After silver’s big plunge on Monday, both precious metals have managed to steady the ship, suggesting the move at the start of the week was probably a bear trap.
The US dollar has come back against the Canadian dollar thanks to a 25-basis point rate hike from the Bank of Canada, with its governor saying that interest rates will be kept at its current level while the bank assesses the impact of the cumulative interest rate increases.
But elsewhere, the likes of the pound, euro and yen all remain supported against the US dollar.
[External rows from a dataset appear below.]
DFT results

compound  symmetry  system  theory  computed LDA band gap [eV]  lab value
BiCo2Hf  Fm-3m  compare: mixture  LDA  0.00  -
orthorhombic Co2Si  -  compare: mixture  LDA  0.00  band gap 0 eV (metallic, no gap)
bridgmanite (MgSiO3)  Pnma  compare: structure  LDA  6.26  MgSiO3 (enstatite, Pbca): band gap 8.8 eV (300 K, normal-incidence specular reflectance)
ordered ThTe0.5S0.5  P6_3/mmc  compare: mixture  LDA  0.00  -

First-principles data

NiPd3Sb12 (R-3) was studied in r²SCAN+rVV10, where its calculated VBM–CBM gap equals 0.0 eV.
Within r²SCAN+rVV10, ZrTe4 (P4/mcc) is found to have a modulus of rigidity of 24.5 GPa, a Young's modulus of elasticity of 58.2 GPa, a Poisson's ratio of 0.19, a density ρ of 6.34 g/cc, a bulk modulus (K) of 30.4 GPa and a universal anisotropic index of 0.62.
Within DFT (r2SCAN), Sc2SiP (No. 63) is found to have a CIELAB lightness of 72, a CIELAB a* of -2, a b* of 0.00 and a colour coordinate C* (CIELAB) of 2.
Within r²SCAN + spin-orbit coupling, zinc orthoborate (No. 2) is found to have a r²SCAN energy gap with spin-orbit interaction of 3.47 eV.
Sr3SeO6 (Cc) was studied in DFT (r2SCAN), where its electron effective mass m_n* (density of states) equals 0.63 m₀, its N_c at 300 K equals 1.3e+19 cm^-3, its CB1–CB2 separation equals 0.46 eV, its effective mass of a hole (m*_h) equals 25 m₀, its valence band DOS mass equals 8.5 m₀ and its effective density of states at the valence band edge at 300 K equals 6.2e+20 cm^-3.
Within DFT (r2SCAN), ScMgIn2 (Cmcm) is found to have a DOS at E_F of 0.34 per eV per atom.
Y3Mg4Au4 (No. 71) was studied in DFT (r2SCAN), where its ρλ product along the least favorable axis equals 21.4 ×10⁻¹⁶ Ω m².
KRhIO6 (No. 149) was studied in DFT (r2SCAN), where its net magnetic moment μ equals 0.1 μB/atom.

This is helping to keep buck-denominated metals supported.
Investors are growing confident that more central banks will be pausing their interest rate hikes soon, as more signs emerge than global inflation is slowing – although the outlook remains uncertain and there have been some surprises here and there (and Down Under overnight).
So, gold remains supported on the view that the days of rate hikes are numbered, but given the impressive gains over past two and a half months, some would argue that much of the positive news is now priced in.
However, the trend remains bullish and until we see a key reversal pattern in the gold or silver charts, fading the dips continues to remain the dominant strategy.
Gold has found support around $1920, a level which had served as resistance in the past. For as long as it doesn’t break the structure of higher lows and higher highs, the path of least resistance remains to the upside and a run towards $2,000 cannot be ruled out as a result.
The most recent low comes in at $1896. In the short-term, this will be the line in the sand.